Material Power: Palestinian Embroidery

‘Material Power: Palestinian Embroidery’ explores the historical life and contemporary significance of Palestinian embroidery. Looking at the ways in which embroidery, primarily undertaken by women, has evolved through a century of turbulent history for the Palestinian people.

This ancient and beautiful practice remains an important living tradition and the most prominent cultural material of Palestine today. Every dress tells a story: whether about the lives of women with their astonishing skills and creativity in the early decades of the last century, or the trauma of displacement as a result of the war of 1948.

The exhibition design plays with natural materials, relief, and bold highlights.
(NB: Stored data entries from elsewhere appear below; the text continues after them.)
Sr₄La₃GdCu₄Te₄Se₈ (space group #139) by ML-r2SCAN+rVV10 (remark: without LO-TO splitting) → highest-frequency Γ mode without LO–TO splitting 202 cm-1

LiKSe [No. 129] | ML-r2SCAN+rVV10 | average lattice thermal conductivity κ_L at 300 K without isotope scattering (Boltzmann transport equation, r2SCAN): 3.5 W/(m·K)
Au(111) in contact with B-terminated Mo₂B(001) (CuAl2 type) | ML-r2SCAN+rVV10 (remark: this method failed a lab check) | interface separation energy: 2.71 J/m²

# Predictions of a model fitted to DFT

TiSiSb in #129, (111) face | ML-r²SCAN | H adsorption energy (r2SCAN): -0.38 eV
Ti2In2C in P63/mmc, (0001) surface | an ML model of the study of adsorption in HSE06+D4 (starting from r²SCAN+rVV10's structures) | O adsorption energy (HSE06+D4): 0.36 eV
Ti4Co4Sn3S5 (titanium cobalt tin sulfide) in #5, (001) face | ML-r²SCAN | O adsorption energy (r2SCAN): -0.21 eV
RaV2O6 (radium vanadium oxide) in #12, (20-1) face | an ML model of the study of adsorption in HSE06 (starting from r²SCAN's structures) | OH adsorption energy (HSE06): 2.37 eV
Y2Pt4AlSi3 (yttrium platinum aluminum silicide) in #115, (112) face | ML-RPBE | oxygen adsorption energy calculated with the RPBE functional: -1.46 eV
LaNi2P2 (lanthanum nickel phosphide) in #139, (001) face | ML-RPBE | nitrogen adsorption energy calculated with the RPBE functional: -0.39 eV
PtWSe3 in Pm, (010) surface | ML-RPBE | energy of adsorption of OH (GGA-RPBE): 0.30 eV
HoNiSi2 (holmium nickel silicide) in #71, (107) face | ML-RPBE | carbon adsorption energy calculated with the RPBE functional: 2.44 eV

At the ML-HSE06+SOC level, the junction between In₀.₈₇₅Ga₀.₁₂₅As₀.₄₃₇₅Sb₀.₅₆₂₅ and InAs on CdS(001) (remark: this method failed a lab check) shows a valence-band offset (In₀.₈₇₅Ga₀.₁₂₅As₀.₄₃₇₅Sb₀.₅₆₂₅ minus InAs) of 0.62 eV.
Formula; Symmetry; System; Functional; Remark; Result
tungsten(110) on wolframite-structured indium tantalate (−111); -; -; ML-r2SCAN+rVV10 with HSE06 band edges; -; electron barrier 1.62 eV
KTmMo2O8; C2/c, monoclinic; -; ML-r2SCAN; -; static dielectric constant 12.3
In0.0625Al0.9375As0.0625P0.9375/Al0.25Ga0.75P on GaAs(001); -; -; ML-HSE06 + SOC; this method failed a lab check; electron barrier from the first layer into the second 0.21 eV
NdIrGe3; I4mm, tetragonal; -; ML-r2SCAN, quasi-harmonic to first order; -; mean linear thermal expansion at 300 K by r2SCAN 10.4 10⁻⁶/K
Mg2ZnO3; P-3m1, trigonal; N_O; ML-r2SCAN with HSE06 band edges; further charges may be stable; transition level above valence band (0/-1) 2.00 eV
Hf3Ag2Zn2V4; Cm; (100) surface; ML-r2SCAN; -; work function 3.97 eV
MgHgZn2S4; I-42m; (103) surface; ML-r2SCAN; -; surface energy 0.56 J/m2
K2PrAsS4; P-1; -; ML-HSE06; 4f levels left out; estimated band gap 2.68 eV
titanium dioxide (101) [I41/amd]/InGa3N4(010) [wurtzite (11-20)] stack; -; -; ML-r2SCAN+rVV10; this method failed a lab check; work of separation 1.26 J/m²
Cd2Fe3V(PO4)6; R3, rhombohedral; -; ML-r2SCAN+U; -; hole mass 4.4 m_e
CrOF; Cmcm, orthorhombic; -; ML-r2SCAN+U+rVV10; without LO-TO splitting; highest zone-center phonon 679 cm-1
VTc(110)/aluminum arsenide (110) stack; -; -; ML-r2SCAN+rVV10; this method failed a lab check; work of separation 2.82 J/m²
Pd(111) on PdSi(111) (MnP structure); -; -; ML-r2SCAN+rVV10; this method failed a lab check; work of separation 3.79 J/m²
a-AlCN (atomic ratio Al:C:N = 42:42:16, mass density 2.682 g cm⁻³); -; -; ML-r2SCAN+rVV10; a learned potential made the glass; formation energy -0.17 eV/atom
LiCuZnSiF4(010) slab; Pc, monoclinic; -; ML-r2SCAN; -; ionization potential 4.89 eV
LiY3PWO10; Pnma; (001) surface, from the bulk band edges; ML-r2SCAN; -; ionization potential 3.37 eV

La2CuZn4Al3 [P-4m2] by ML-r2SCAN -> ħω_p 4.46 eV
Ca3Ni2Sn7 [Cmmm] by ML-r2SCAN -> ħω_p 4.31 eV
EuNi2GeN [I4mm] by ML-r2SCAN -> ħω_p 2.83 eV
Zr7ScRhAu4 [P4/mmm] by ML-r2SCAN -> ħω_p 3.59 eV
Cu5Ag4Ga4 [I4/m] by ML-r2SCAN -> ħω_p 6.49 eV
MgMoIr2 [P4/mmm] by ML-r2SCAN -> ħω_p 6.77 eV
Th4Pd3Zn2 [C2/m] by ML-r2SCAN -> ħω_p 2.93 eV
Mg9Al24Sn2Pd14 [Cmm2] by ML-r2SCAN -> ħω_p 3.71 eV
TaWPt2 [P4/mmm] by ML-r2SCAN -> ħω_p 5.73 eV
Ta15V3ReMo13 [P-42m] by ML-r2SCAN -> ħω_p 5.88 eV
NiRhMoHf4 [Imma] by ML-r2SCAN -> ħω_p 3.37 eV
MoRhCu2 [I-4m2] by ML-r2SCAN -> ħω_p 4.76 eV
Ca3Ag2AuGa3 [P-62m] by ML-r2SCAN -> ħω_p 4.47 eV
YMgIn3 [I-4m2] by ML-r2SCAN -> ħω_p 4.24 eV
Pr2Hf2Sn3Rh3 [C2/m] by ML-r2SCAN -> plasma energy ħω_p (r2SCAN) 2.57 eV
CsHf5Zr2N8 [R-3m] by ML-r2SCAN -> plasma energy ħω_p (r2SCAN) 4.51 eV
Task: estimate the ML-DFT-r2SCAN result for Zr₆Pd₅Bi (space group Immm, orthorhombic).
Answer: spectral reflectance R(λ) at 550 nm 47.7 %

Q: What does ML-DFT-r2SCAN give for Sc₄CH (space group P2/m, monoclinic)?
A: The spectral reflectance R(λ) at 550 nm is 34.8 %.

Task: estimate the ML-DFT-r2SCAN result for Hf₂Ti₃Ir (space group P6₃/mmc, hexagonal).
Answer: spectral reflectance R(λ) at 550 nm 56.8 %

Task: estimate the ML-DFT-r2SCAN result for Ba₃Al₂Cu₂W₂ (space group Pmc2₁, orthorhombic).
Answer: spectral reflectance R(λ) at 550 nm 48.6 %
Output of a DFT surrogate for materials that may not exist (not simulated directly).

zinc rhodium sulfide (ZnRh4S8) in F-43m / ML-r2SCAN+rVV10 / real part of the dielectric function at 633 nm: 10.7
La2Y3Zn2Sn4Rh3 in Pnma / ML-DFT-r2SCAN / intensity reflection coefficient at 650 nm: 49.3 %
Estimates from a network trained on simulations for real and hypothetical materials (not first-principles results):

Task: estimate the ML-r2SCAN+rVV10 result for a (001)-oriented surface of BaP$_6$N$_{12}$H$_4$ [Fmm2, orthorhombic].
Answer: E$_{vac}$ − E$_{VBM}$ 5.47 eV

Q: What does ML-r2SCAN give for crystalline Hf$_3$AlC$_4$ in contact with amorphous SiO$_2$ (remark: a learned potential made the glass; this method failed a lab check)?
A: The effective work function (EWF) is 3.72 eV.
formula & symmetry & theory & result \\
\hline
Li$_7$Mn$_4$Ge$_6$Mo$_5$C$_{18}$ & No. 99 & ML-r²SCAN & predicted electronic band gap 0.00 eV \\
CaInSi & No. 44 & ML-r²SCAN & formation energy from the elements -0.42 eV per atom \\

A red accented plinth to elevate the dresses above the gallery floor, with stained wood for the label holders. Printed contextual imagery on recycled board. Dusky coloured label paper. Large-scale environmental supergraphic imagery. Warm-toned painted walls and a striking indigo backdrop.

Client  

Exhibition

8 July – 29 October 2023

Curator

Rachel Dedman

Assistant Curator

Eliza Spindel

3D Design

Wolfe Hall with Kettle’s Yard

Typefaces

True Sans, True Serif

Photography

Jo Underhill


A pair of woodblock-printed, patterned, fabric hangings are used to create an intervention within the two galleries. These form large-scale tactile dividers that boost the colours of the garments placed in front of them.

The printed patterns simplify motifs found in key works on dresses at the entrance of each room, and play with the show-through of the lightweight cloth to allow the decoration to appear on both sides.


There are two voices portrayed throughout the exhibition, the historical and the contemporary. The interpretation is set in True, a type family by the foundry Bold Decisions that is made up of a sans and serif style, of which we have switched between the two to communicate this differentiation.

The letterforms in True aren’t a revival of any historical model, but instead play on the idea of memory. Borrowing regional shapes and temperament to create letterforms with plenty of character.


The marketing campaign explores the graphic language found within the embroidery. From delicate patterns through to bold motifs, merging imagery found in several of the key works into a shifting textured background that travels across the background. Each pattern tells a story or has a symbolic meaning.

Printed in close hues of orange and yellow, the pattern forms a bold background to a variety of historical imagery on the printed materials. The scale is maintained across each of the required print sizes, so that each element could tile together to create a fully formed layout of shifting ornamentation.